> _TASK TO CARRY OUT_
Return the whole listing exactly as written.

> _DATA BLOCK_
-------

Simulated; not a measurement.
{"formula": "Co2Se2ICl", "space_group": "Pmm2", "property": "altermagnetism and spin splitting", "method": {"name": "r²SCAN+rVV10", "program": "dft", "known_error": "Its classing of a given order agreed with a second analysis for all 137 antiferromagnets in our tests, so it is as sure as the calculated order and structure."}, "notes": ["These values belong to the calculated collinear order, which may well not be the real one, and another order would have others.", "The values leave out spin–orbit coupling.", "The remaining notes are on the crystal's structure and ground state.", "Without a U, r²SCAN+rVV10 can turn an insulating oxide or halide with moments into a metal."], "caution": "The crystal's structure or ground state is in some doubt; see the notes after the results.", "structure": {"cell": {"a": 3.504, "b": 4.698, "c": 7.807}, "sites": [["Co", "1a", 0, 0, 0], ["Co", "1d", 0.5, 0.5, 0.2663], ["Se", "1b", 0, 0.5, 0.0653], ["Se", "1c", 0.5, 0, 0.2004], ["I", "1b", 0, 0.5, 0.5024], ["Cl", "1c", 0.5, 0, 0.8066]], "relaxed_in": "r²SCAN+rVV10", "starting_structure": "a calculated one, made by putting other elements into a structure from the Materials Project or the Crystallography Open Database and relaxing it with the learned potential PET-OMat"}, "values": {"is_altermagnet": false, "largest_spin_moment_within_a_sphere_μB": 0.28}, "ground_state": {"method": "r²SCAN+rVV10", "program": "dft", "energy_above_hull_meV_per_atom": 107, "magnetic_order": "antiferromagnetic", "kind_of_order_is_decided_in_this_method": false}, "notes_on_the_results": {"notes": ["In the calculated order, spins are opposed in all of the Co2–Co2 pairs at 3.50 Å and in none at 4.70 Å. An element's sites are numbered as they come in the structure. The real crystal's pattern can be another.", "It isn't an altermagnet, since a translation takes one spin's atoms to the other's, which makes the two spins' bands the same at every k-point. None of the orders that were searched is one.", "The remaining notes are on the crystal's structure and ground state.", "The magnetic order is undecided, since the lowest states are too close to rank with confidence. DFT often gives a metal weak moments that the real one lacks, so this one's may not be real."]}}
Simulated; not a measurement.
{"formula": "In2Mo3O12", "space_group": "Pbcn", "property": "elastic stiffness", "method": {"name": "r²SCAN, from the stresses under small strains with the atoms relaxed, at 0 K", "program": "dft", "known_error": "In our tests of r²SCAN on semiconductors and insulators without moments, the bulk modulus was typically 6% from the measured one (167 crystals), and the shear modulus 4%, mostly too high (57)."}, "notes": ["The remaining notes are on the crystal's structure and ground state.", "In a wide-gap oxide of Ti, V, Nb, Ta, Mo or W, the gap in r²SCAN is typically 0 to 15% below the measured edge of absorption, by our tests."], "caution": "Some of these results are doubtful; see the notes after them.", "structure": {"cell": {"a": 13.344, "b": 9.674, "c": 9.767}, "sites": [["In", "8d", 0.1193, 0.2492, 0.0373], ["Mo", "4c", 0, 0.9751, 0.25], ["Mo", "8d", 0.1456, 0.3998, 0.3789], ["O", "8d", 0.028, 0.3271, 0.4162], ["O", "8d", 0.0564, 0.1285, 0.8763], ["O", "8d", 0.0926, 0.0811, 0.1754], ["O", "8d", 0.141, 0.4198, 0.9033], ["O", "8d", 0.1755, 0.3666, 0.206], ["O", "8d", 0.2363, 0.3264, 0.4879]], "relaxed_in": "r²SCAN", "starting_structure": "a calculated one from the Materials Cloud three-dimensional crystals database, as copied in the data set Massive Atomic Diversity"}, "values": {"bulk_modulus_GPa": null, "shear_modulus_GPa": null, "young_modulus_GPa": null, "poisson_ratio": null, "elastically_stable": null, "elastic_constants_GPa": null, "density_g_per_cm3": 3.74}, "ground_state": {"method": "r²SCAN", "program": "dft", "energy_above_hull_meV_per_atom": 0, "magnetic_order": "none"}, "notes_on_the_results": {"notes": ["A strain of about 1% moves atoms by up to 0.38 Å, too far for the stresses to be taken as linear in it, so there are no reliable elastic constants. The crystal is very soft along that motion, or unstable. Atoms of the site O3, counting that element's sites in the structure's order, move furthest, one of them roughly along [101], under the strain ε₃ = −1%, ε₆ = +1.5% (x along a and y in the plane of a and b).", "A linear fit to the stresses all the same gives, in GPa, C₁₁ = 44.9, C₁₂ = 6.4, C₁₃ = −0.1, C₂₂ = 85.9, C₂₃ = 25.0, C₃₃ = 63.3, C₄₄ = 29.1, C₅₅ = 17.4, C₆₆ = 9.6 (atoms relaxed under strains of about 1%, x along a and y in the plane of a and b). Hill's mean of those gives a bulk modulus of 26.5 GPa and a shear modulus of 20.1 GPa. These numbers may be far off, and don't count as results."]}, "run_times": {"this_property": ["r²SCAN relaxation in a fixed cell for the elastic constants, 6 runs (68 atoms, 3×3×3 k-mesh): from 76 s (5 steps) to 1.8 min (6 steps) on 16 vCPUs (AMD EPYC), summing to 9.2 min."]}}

-------

> _ANSWER FOR THE TASK_
Simulated; not a measurement.
{"formula": "Co2Se2ICl", "space_group": "Pmm2", "property": "altermagnetism and spin splitting", "method": {"name": "r²SCAN+rVV10", "program": "dft", "known_error": "Its classing of a given order agreed with a second analysis for all 137 antiferromagnets in our tests, so it is as sure as the calculated order and structure."}, "notes": ["These values belong to the calculated collinear order, which may well not be the real one, and another order would have others.", "The values leave out spin–orbit coupling.", "The remaining notes are on the crystal's structure and ground state.", "Without a U, r²SCAN+rVV10 can turn an insulating oxide or halide with moments into a metal."], "caution": "The crystal's structure or ground state is in some doubt; see the notes after the results.", "structure": {"cell": {"a": 3.504, "b": 4.698, "c": 7.807}, "sites": [["Co", "1a", 0, 0, 0], ["Co", "1d", 0.5, 0.5, 0.2663], ["Se", "1b", 0, 0.5, 0.0653], ["Se", "1c", 0.5, 0, 0.2004], ["I", "1b", 0, 0.5, 0.5024], ["Cl", "1c", 0.5, 0, 0.8066]], "relaxed_in": "r²SCAN+rVV10", "starting_structure": "a calculated one, made by putting other elements into a structure from the Materials Project or the Crystallography Open Database and relaxing it with the learned potential PET-OMat"}, "values": {"is_altermagnet": false, "largest_spin_moment_within_a_sphere_μB": 0.28}, "ground_state": {"method": "r²SCAN+rVV10", "program": "dft", "energy_above_hull_meV_per_atom": 107, "magnetic_order": "antiferromagnetic", "kind_of_order_is_decided_in_this_method": false}, "notes_on_the_results": {"notes": ["In the calculated order, spins are opposed in all of the Co2–Co2 pairs at 3.50 Å and in none at 4.70 Å. An element's sites are numbered as they come in the structure. The real crystal's pattern can be another.", "It isn't an altermagnet, since a translation takes one spin's atoms to the other's, which makes the two spins' bands the same at every k-point. None of the orders that were searched is one.", "The remaining notes are on the crystal's structure and ground state.", "The magnetic order is undecided, since the lowest states are too close to rank with confidence. DFT often gives a metal weak moments that the real one lacks, so this one's may not be real."]}}
Simulated; not a measurement.
{"formula": "In2Mo3O12", "space_group": "Pbcn", "property": "elastic stiffness", "method": {"name": "r²SCAN, from the stresses under small strains with the atoms relaxed, at 0 K", "program": "dft", "known_error": "In our tests of r²SCAN on semiconductors and insulators without moments, the bulk modulus was typically 6% from the measured one (167 crystals), and the shear modulus 4%, mostly too high (57)."}, "notes": ["The remaining notes are on the crystal's structure and ground state.", "In a wide-gap oxide of Ti, V, Nb, Ta, Mo or W, the gap in r²SCAN is typically 0 to 15% below the measured edge of absorption, by our tests."], "caution": "Some of these results are doubtful; see the notes after them.", "structure": {"cell": {"a": 13.344, "b": 9.674, "c": 9.767}, "sites": [["In", "8d", 0.1193, 0.2492, 0.0373], ["Mo", "4c", 0, 0.9751, 0.25], ["Mo", "8d", 0.1456, 0.3998, 0.3789], ["O", "8d", 0.028, 0.3271, 0.4162], ["O", "8d", 0.0564, 0.1285, 0.8763], ["O", "8d", 0.0926, 0.0811, 0.1754], ["O", "8d", 0.141, 0.4198, 0.9033], ["O", "8d", 0.1755, 0.3666, 0.206], ["O", "8d", 0.2363, 0.3264, 0.4879]], "relaxed_in": "r²SCAN", "starting_structure": "a calculated one from the Materials Cloud three-dimensional crystals database, as copied in the data set Massive Atomic Diversity"}, "values": {"bulk_modulus_GPa": null, "shear_modulus_GPa": null, "young_modulus_GPa": null, "poisson_ratio": null, "elastically_stable": null, "elastic_constants_GPa": null, "density_g_per_cm3": 3.74}, "ground_state": {"method": "r²SCAN", "program": "dft", "energy_above_hull_meV_per_atom": 0, "magnetic_order": "none"}, "notes_on_the_results": {"notes": ["A strain of about 1% moves atoms by up to 0.38 Å, too far for the stresses to be taken as linear in it, so there are no reliable elastic constants. The crystal is very soft along that motion, or unstable. Atoms of the site O3, counting that element's sites in the structure's order, move furthest, one of them roughly along [101], under the strain ε₃ = −1%, ε₆ = +1.5% (x along a and y in the plane of a and b).", "A linear fit to the stresses all the same gives, in GPa, C₁₁ = 44.9, C₁₂ = 6.4, C₁₃ = −0.1, C₂₂ = 85.9, C₂₃ = 25.0, C₃₃ = 63.3, C₄₄ = 29.1, C₅₅ = 17.4, C₆₆ = 9.6 (atoms relaxed under strains of about 1%, x along a and y in the plane of a and b). Hill's mean of those gives a bulk modulus of 26.5 GPa and a shear modulus of 20.1 GPa. These numbers may be far off, and don't count as results."]}, "run_times": {"this_property": ["r²SCAN relaxation in a fixed cell for the elastic constants, 6 runs (68 atoms, 3×3×3 k-mesh): from 76 s (5 steps) to 1.8 min (6 steps) on 16 vCPUs (AMD EPYC), summing to 9.2 min."]}}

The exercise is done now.